How to Split Data into Training and Testing Sets

Code Along

Getting started

Process

  • Again, create an .R (or .py) file — this time in /module-2
  • Then, run copy and paste the code in this presentation as we talk through each step

Quick discussion

  • Which parts of the supervised machine learning process is most unclear?

Code-along

R Code

Loading, setting up

library(tidyverse)
library(tidymodels)

pokemon <- read_csv("data/pokemon-data.csv")

pokemon %>% 
    glimpse()

Split data

pokemon_split <- initial_split(pokemon, prop = 0.8)
train <- training(pokemon_split)
test <- testing(pokemon_split)

Engineer features

pokemon_recipe <- recipe(early_gen ~ height_m + weight_kg + hp, 
                         data = train) %>% 
    step_mutate(early_gen = as.factor(early_gen))

Specify recipe, model, and workflow

my_mod <- logistic_reg() %>%
    set_engine("glm") %>%
    set_mode("classification")

my_wf <- workflow() %>%
    add_recipe(pokemon_recipe) %>%
    add_model(my_mod)

Fit model

log_reg_fit <- last_fit(my_wf, pokemon_split)

Evaluate accuracy

collect_metrics(log_reg_fit)

Python Code

Data loading, setting up

import pandas as pd 

pokemon_df = pd.read_csv('data/pokemon-data.csv')

pokemon_df.head()

Split data

from sklearn.model_selection import train_test_split  # import the built in train-test split tool from sci-kit learn.

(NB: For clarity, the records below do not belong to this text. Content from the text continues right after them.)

Machine-learning estimates for possibly hypothetical materials (not first-principles results).

Task: estimate the ML-r²SCAN+rVV10 result for amorphous Se48Sb39Ag13 (remark: a learned potential made the glass).
Answer: density 5.81 g/cm^3

Task: estimate the ML-r²SCAN+rVV10 result for amorphous S37Ba36Te27 (remark: a learned potential made the glass).
Answer: density 4.83 g/cm^3

Task: estimate the ML-r²SCAN+rVV10 result for amorphous SiO2–B2O3–Y2O3–ZnO (63.2 mol% SiO2, 25.2 mol% B2O3, 3.9 mol% Y2O3, 7.7 mol% ZnO) (remark: a learned potential made the glass).
Answer: density 2.42 g/cm^3

Task: estimate the ML-r²SCAN result for amorphous Co61Si15Nb13B11 (remark: a learned potential made the glass).
Answer: density 7.95 g/cm^3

At the ML-r²SCAN level, non-crystalline Sn0.71Ti0.17Ta0.12O2.06 (remark: a learned potential made the glass) shows an ε_s of 16.4.

According to ML-r²SCAN, the (103) surface of tetragonal Ba2CoN [I4/mcm, no. 140] has an E_surf of 0.51 J m⁻².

train_df, test_df = train_test_split(pokemon_df, test_size=0.2, random_state=42)  

Fit model

import statsmodels.formula.api as smf

model = smf.logit('early_gen ~ height_m + weight_kg + hp', data=train_df).fit()

evaluate model

model.summary()

Discussion

  • In the big picture, what is the use of the training data relative to the testing data?